__GIVEN PASSAGE__
*** Begin section ***
== Background
With the deployment of Page Previews, we introduce a new form of reading Wikipedia content apart from the standard pageviews. We need to measure this for the same reasons as we do for pageviews. These include providing executives with accurate numbers on the overall level of usage of our content, and the editor community with accurate numbers on the readership of the individual articles and projects they are working on. In particular, based on the previous A/B tests, we expect that the deployment of previews on a wiki will cause the total pageviews to decrease for that wiki, but that "page interactions" – any intentional interaction with a page, i.e. page previews + pageviews – will increase. We would like a way to track this metric over time.
This task captures the frontend instrumentation work needed to ensure clients send all required information to the servers. The backend work for storing this data and aggregating it in a form suitable for analysis is captured in T186728.
== QA Steps
On beta cluster with page previews enabled please visit article in debug mode (add `?debug=true` to the URL). WHen popup is visible for more than 1 second the `VirtualPageView` event should be triggered.
== Notes
1. In T184793#3953351, @Ottomata asks that we follow [[https://wikitech.wikimedia.org/wiki/Analytics/Systems/EventLogging/Schema_Guidelines | the EventLogging schema guidelines ]] when creating the Pageview schema (strawdog name) so that it's easier to get events into [[ https://wikitech.wikimedia.org/wiki/Analytics/Systems/Pivot | Pivot ]] and Superset.
== AC
[x] Page interactions are recorded by logging an EventLogging event.
[-] Per T184793#3952974, this instrumentation should be sampled **for testing purposes**. The default sampling rate should be 50%.
*** End section ***
__WHAT THE TASK ASKS__
According to the Page Previews task description, for how long must the popup be visible before the `VirtualPageView` event should be triggered?

__DATA PROVIDED__
*** Begin section ***
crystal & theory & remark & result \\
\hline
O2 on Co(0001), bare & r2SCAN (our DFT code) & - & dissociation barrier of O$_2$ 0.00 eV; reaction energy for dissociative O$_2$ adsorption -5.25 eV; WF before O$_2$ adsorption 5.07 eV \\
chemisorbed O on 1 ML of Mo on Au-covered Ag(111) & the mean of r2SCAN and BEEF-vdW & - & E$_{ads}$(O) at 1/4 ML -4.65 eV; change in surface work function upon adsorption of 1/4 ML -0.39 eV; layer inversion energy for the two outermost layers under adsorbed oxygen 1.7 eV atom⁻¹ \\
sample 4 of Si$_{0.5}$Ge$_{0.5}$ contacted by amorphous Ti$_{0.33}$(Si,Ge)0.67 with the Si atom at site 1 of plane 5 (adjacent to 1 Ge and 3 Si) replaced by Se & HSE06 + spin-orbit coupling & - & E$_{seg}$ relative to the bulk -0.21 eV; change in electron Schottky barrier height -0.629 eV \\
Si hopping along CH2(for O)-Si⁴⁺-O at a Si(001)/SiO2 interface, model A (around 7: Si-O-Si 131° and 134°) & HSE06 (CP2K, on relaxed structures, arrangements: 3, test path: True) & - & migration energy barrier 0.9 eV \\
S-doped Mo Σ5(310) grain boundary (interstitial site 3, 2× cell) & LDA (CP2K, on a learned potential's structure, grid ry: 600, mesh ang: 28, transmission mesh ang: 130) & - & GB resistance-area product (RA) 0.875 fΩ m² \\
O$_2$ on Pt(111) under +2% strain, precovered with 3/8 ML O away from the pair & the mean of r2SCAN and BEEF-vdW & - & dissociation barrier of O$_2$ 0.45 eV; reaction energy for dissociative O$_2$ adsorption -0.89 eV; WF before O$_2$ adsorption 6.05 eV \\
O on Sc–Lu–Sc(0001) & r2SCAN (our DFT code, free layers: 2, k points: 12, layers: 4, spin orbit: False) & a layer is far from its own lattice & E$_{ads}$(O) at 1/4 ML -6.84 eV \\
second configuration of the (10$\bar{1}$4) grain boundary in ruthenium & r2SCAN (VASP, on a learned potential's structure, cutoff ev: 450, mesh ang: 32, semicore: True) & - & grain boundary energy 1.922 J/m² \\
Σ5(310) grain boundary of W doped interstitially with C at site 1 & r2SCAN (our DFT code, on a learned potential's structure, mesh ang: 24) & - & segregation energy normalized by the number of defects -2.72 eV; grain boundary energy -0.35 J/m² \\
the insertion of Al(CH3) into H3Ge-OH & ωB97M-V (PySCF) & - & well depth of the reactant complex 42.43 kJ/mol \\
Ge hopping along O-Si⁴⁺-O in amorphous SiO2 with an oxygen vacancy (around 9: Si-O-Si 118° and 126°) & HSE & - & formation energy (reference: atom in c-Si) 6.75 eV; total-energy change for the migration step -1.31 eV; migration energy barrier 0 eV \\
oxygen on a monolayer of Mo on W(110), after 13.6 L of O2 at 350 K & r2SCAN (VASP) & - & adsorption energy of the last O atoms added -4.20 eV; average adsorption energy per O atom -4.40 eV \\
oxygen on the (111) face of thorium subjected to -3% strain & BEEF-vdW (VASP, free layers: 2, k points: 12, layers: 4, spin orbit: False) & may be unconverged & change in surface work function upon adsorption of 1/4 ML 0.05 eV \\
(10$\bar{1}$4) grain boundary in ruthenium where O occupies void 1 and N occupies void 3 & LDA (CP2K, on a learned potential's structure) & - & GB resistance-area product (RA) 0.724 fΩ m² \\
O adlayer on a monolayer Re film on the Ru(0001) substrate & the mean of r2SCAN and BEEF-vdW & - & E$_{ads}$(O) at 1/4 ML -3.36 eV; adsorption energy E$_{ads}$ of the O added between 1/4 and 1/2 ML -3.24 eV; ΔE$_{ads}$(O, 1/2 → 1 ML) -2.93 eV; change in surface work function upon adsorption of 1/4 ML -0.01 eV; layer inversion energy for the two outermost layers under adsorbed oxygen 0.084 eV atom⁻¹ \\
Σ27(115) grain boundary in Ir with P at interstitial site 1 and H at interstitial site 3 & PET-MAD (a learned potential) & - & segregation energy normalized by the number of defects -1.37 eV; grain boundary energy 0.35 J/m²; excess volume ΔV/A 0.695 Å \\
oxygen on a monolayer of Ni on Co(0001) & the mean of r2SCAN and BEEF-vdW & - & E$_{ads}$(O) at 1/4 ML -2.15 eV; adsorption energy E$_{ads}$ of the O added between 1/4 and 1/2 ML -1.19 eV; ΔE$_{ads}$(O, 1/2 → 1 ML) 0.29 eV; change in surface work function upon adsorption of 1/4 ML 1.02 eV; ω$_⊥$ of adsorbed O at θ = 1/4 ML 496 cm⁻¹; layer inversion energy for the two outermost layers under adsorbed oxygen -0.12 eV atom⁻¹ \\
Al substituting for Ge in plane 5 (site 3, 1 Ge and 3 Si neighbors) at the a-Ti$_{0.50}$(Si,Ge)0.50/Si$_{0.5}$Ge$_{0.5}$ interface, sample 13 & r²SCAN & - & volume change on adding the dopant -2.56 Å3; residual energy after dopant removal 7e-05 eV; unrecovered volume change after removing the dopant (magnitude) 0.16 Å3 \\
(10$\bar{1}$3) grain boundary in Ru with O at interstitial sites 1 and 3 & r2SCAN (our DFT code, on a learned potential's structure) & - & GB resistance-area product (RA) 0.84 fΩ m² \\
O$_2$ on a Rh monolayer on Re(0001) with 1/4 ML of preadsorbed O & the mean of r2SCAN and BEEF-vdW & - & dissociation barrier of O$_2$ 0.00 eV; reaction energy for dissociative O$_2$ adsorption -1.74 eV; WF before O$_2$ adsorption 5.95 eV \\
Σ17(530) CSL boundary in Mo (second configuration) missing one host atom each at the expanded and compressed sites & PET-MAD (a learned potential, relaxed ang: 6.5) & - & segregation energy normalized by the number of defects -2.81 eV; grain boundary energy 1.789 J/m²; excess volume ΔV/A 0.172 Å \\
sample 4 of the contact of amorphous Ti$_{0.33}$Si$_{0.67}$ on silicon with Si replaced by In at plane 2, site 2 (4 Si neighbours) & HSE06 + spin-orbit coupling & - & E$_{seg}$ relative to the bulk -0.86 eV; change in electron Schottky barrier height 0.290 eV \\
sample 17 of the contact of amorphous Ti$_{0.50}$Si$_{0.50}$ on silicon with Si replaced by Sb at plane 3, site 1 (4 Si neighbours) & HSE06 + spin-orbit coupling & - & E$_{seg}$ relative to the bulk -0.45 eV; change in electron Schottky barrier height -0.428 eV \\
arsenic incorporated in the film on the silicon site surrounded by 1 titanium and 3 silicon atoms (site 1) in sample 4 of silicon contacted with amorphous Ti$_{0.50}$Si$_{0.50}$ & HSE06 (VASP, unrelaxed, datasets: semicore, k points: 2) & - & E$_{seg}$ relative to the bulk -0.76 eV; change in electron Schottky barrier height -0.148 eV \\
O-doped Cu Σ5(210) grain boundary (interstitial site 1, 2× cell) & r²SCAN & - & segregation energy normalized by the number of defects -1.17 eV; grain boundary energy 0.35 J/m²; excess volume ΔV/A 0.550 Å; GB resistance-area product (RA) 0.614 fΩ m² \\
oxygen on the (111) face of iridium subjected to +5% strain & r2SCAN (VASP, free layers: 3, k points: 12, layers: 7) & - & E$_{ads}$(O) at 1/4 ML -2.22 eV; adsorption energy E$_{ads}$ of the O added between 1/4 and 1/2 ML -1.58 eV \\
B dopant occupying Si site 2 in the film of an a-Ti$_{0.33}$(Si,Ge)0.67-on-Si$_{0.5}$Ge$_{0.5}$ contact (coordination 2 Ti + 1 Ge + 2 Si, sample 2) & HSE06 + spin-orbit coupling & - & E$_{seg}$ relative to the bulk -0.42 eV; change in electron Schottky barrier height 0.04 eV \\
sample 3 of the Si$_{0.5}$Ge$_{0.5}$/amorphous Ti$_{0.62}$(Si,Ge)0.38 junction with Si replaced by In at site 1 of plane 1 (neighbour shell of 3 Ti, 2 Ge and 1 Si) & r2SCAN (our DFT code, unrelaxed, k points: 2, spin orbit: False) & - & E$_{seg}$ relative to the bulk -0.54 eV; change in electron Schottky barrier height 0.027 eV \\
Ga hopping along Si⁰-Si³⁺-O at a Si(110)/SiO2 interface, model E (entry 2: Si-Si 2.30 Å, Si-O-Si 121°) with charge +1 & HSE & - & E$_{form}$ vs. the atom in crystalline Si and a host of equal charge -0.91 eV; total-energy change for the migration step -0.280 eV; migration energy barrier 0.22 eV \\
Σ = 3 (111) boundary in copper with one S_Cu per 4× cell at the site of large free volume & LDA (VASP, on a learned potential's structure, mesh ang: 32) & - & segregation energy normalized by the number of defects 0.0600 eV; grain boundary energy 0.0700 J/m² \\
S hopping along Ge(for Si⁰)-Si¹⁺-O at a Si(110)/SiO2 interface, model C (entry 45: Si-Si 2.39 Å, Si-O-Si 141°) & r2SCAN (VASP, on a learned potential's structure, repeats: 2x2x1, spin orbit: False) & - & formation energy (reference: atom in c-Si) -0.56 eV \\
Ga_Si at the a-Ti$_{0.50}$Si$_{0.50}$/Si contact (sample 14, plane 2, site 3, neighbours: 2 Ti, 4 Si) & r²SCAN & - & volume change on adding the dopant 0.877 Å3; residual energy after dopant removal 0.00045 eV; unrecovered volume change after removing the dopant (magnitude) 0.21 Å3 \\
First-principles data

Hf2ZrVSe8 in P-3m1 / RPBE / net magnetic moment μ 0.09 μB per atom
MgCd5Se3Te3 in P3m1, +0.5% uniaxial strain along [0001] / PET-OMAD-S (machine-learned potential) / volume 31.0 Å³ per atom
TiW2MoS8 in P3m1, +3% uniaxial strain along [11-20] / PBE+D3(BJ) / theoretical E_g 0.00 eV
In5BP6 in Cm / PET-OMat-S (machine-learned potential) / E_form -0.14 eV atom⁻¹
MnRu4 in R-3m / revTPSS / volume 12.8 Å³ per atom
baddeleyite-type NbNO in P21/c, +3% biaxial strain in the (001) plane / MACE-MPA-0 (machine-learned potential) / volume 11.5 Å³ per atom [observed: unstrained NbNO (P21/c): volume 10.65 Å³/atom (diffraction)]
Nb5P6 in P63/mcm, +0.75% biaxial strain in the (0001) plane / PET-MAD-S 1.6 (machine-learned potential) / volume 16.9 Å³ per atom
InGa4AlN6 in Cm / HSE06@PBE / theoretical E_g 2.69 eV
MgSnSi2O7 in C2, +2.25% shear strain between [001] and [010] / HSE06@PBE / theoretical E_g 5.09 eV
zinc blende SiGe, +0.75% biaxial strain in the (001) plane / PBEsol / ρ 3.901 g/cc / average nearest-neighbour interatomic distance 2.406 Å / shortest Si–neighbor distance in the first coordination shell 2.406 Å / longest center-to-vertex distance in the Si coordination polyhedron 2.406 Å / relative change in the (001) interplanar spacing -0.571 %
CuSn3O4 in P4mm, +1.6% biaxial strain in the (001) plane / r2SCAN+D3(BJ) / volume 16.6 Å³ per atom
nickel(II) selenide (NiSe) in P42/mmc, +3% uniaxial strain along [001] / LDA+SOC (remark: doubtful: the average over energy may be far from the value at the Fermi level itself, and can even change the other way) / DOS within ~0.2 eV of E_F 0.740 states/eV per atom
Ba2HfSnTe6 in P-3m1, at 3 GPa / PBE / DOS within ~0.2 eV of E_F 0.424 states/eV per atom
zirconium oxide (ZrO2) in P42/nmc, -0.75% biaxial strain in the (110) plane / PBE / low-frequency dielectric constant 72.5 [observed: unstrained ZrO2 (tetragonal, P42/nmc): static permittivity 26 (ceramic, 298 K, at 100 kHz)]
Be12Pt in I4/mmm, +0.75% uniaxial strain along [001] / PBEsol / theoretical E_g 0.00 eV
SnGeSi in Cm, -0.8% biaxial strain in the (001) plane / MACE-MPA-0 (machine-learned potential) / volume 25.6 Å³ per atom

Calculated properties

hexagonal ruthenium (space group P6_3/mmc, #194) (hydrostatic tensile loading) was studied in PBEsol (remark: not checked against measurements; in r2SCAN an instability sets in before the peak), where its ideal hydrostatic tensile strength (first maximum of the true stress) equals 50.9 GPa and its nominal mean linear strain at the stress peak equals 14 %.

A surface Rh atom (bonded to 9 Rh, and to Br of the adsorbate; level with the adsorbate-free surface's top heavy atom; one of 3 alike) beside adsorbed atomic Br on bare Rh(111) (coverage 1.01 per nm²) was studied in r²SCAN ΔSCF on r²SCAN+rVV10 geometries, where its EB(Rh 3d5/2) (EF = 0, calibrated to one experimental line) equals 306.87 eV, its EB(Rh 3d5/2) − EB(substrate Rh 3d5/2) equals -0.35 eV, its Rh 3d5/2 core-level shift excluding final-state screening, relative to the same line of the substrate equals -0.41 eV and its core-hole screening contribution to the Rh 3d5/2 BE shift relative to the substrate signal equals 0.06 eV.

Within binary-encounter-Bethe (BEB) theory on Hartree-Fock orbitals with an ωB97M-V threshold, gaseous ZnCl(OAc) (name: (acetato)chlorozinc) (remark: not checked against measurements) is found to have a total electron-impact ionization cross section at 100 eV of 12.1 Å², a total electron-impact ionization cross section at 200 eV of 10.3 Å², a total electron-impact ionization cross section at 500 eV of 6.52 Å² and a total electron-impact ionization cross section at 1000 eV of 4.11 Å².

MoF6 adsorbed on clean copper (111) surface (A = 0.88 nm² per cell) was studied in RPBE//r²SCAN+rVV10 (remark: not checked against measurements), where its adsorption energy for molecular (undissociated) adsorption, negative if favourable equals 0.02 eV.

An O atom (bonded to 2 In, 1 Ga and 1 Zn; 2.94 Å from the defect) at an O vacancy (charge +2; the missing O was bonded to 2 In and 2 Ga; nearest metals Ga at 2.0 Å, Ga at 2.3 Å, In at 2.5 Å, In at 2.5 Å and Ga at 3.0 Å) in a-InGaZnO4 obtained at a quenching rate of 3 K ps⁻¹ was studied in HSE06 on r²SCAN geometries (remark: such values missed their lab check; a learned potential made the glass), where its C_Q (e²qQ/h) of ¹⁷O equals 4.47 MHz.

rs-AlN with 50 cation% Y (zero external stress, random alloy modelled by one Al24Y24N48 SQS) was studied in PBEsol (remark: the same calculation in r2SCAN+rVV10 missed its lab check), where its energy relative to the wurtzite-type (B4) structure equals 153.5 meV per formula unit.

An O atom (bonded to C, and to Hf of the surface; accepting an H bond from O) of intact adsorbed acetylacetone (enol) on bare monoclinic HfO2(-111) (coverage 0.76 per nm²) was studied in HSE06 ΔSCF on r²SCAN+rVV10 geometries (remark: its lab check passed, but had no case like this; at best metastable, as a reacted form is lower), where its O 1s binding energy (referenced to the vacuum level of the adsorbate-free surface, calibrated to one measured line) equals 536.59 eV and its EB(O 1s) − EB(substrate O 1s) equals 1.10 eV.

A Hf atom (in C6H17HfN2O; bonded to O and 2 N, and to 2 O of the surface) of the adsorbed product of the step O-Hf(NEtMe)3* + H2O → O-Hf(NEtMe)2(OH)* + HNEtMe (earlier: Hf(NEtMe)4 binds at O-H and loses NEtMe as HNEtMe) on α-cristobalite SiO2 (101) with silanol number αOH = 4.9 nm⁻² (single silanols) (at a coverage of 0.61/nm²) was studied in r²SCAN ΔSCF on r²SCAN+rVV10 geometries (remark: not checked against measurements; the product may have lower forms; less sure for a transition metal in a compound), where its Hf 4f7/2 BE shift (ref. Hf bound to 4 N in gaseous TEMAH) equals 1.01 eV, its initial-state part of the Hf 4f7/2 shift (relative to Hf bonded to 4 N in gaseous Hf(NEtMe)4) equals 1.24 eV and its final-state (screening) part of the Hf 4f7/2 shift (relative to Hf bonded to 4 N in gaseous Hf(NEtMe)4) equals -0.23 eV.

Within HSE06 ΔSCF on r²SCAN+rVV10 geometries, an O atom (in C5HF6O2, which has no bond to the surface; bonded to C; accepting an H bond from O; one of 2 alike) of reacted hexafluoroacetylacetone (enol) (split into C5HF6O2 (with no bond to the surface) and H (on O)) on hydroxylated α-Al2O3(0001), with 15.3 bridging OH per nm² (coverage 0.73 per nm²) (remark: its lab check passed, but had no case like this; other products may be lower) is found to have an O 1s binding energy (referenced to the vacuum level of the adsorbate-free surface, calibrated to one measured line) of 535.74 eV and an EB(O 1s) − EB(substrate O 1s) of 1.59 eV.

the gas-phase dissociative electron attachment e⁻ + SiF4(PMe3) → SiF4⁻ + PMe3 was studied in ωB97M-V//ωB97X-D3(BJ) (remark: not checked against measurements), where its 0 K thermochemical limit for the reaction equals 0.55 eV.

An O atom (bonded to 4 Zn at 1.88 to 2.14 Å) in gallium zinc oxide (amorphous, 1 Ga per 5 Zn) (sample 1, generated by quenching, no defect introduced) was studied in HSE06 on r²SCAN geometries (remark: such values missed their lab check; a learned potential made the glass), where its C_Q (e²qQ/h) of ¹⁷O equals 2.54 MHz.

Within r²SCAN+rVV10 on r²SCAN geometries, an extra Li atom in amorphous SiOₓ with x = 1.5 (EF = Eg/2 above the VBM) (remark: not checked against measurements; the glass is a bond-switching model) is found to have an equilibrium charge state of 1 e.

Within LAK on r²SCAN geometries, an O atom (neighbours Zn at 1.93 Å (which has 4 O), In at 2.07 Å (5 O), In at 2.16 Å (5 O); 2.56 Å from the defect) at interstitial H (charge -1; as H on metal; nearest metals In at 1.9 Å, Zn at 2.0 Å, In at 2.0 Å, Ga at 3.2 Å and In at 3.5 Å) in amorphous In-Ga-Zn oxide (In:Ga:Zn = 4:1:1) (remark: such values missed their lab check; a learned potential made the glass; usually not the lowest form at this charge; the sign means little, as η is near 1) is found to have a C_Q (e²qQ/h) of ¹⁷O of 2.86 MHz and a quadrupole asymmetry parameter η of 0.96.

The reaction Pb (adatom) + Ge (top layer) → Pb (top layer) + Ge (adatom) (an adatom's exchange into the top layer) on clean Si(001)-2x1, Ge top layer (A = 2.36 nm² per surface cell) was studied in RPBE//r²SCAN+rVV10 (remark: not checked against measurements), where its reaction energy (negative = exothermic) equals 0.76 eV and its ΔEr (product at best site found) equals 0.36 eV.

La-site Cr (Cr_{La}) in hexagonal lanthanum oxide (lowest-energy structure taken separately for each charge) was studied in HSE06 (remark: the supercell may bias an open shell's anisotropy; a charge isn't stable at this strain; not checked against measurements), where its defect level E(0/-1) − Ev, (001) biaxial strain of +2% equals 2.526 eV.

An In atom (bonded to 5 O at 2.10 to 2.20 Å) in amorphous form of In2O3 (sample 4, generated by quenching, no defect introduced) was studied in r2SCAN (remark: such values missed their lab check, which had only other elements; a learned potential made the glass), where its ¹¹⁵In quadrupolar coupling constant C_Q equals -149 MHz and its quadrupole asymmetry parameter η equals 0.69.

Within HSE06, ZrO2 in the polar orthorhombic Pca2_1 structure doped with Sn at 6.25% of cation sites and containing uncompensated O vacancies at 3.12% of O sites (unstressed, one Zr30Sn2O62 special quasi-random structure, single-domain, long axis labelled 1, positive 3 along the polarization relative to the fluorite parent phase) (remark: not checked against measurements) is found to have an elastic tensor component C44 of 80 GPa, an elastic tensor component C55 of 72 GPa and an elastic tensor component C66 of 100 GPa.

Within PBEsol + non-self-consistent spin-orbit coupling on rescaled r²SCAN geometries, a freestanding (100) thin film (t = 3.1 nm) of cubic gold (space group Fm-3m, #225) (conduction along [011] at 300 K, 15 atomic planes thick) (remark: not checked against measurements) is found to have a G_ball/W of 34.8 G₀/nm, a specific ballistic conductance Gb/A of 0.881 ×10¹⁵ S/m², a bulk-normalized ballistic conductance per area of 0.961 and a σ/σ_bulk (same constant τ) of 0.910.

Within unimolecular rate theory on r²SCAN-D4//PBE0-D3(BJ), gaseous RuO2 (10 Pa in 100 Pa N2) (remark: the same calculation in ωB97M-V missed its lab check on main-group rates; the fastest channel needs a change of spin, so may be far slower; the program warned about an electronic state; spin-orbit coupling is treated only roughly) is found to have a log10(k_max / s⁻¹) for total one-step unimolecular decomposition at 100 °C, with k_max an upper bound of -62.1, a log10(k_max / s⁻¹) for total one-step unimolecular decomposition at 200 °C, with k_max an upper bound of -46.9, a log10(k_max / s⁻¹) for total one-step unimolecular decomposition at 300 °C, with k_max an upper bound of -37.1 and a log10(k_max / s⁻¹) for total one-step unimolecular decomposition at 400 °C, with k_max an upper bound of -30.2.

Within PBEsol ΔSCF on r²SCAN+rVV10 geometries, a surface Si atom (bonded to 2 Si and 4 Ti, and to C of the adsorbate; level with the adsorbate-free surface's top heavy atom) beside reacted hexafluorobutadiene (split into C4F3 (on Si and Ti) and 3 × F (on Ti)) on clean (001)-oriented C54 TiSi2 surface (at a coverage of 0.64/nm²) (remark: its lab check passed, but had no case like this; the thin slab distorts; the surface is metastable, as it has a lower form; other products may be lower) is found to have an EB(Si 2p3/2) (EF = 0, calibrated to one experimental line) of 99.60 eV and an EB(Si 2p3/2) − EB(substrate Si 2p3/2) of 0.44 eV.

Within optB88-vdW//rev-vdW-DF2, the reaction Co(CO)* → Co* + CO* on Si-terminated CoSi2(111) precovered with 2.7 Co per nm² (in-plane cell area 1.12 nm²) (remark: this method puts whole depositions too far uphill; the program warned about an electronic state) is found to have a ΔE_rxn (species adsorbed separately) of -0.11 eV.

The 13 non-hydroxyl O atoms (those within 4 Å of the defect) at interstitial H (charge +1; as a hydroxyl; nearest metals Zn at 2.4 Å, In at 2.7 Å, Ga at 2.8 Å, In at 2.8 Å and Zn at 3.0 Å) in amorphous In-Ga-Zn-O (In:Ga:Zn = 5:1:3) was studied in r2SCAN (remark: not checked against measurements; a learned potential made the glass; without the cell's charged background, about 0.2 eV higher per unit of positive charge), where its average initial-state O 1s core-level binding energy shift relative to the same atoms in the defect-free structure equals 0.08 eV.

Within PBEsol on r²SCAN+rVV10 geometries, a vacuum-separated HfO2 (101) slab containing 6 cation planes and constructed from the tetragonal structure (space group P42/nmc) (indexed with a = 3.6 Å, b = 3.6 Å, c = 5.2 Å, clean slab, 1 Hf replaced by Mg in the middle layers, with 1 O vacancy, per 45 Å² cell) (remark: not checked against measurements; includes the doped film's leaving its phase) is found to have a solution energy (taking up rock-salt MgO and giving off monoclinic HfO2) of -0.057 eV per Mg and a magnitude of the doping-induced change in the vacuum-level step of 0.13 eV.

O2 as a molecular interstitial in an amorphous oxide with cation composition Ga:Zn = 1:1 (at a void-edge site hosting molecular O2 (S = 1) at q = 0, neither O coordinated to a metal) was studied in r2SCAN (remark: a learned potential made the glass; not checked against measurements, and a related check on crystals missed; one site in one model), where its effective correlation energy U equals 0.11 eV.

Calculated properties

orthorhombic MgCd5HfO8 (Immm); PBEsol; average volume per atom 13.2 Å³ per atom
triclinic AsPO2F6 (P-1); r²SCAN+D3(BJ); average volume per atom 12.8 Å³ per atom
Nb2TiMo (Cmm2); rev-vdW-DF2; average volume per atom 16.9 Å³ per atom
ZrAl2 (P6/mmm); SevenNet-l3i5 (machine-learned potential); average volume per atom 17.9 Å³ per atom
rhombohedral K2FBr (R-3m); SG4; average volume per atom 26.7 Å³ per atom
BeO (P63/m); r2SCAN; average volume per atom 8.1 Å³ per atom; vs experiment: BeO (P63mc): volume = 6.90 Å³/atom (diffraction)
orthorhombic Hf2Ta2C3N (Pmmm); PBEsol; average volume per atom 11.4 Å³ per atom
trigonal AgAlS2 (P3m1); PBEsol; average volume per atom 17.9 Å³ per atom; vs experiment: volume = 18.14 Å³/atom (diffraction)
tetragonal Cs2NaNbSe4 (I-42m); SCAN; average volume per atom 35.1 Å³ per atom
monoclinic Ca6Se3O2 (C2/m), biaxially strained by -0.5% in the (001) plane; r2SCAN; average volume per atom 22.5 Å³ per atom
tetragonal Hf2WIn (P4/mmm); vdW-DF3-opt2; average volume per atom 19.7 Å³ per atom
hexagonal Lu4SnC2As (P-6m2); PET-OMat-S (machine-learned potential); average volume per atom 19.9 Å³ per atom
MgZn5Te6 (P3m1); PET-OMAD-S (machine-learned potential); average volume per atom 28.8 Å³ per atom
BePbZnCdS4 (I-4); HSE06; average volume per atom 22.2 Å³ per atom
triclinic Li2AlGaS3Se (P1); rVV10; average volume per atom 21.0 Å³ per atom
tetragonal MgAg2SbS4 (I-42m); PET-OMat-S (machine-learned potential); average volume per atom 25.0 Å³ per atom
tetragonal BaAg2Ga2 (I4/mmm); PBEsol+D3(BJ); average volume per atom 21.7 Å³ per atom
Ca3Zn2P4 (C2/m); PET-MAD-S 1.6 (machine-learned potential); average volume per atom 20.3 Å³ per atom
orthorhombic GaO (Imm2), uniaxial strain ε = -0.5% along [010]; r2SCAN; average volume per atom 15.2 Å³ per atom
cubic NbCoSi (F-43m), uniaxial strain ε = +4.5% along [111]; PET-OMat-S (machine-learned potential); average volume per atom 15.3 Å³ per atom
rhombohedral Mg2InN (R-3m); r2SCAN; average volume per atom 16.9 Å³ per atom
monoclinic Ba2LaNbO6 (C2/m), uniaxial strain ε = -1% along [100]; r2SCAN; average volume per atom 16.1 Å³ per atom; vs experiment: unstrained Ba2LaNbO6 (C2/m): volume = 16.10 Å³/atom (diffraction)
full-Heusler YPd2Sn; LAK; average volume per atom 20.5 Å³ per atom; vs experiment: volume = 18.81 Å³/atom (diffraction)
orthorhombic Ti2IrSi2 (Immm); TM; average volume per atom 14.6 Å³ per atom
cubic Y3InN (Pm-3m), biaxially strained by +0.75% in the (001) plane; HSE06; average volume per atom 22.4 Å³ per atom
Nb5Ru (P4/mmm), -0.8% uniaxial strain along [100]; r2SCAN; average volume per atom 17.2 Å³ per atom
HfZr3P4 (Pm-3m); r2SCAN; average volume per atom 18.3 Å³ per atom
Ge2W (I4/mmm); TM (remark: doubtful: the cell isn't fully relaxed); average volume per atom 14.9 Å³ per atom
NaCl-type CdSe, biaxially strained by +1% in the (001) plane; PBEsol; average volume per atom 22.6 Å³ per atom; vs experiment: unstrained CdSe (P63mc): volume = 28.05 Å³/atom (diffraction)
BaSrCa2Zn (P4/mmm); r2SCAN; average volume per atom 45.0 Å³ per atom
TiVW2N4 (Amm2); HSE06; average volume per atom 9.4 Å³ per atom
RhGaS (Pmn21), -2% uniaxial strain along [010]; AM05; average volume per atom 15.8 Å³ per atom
*** End section ***
__RESPONSE AREA__
More than 1 second.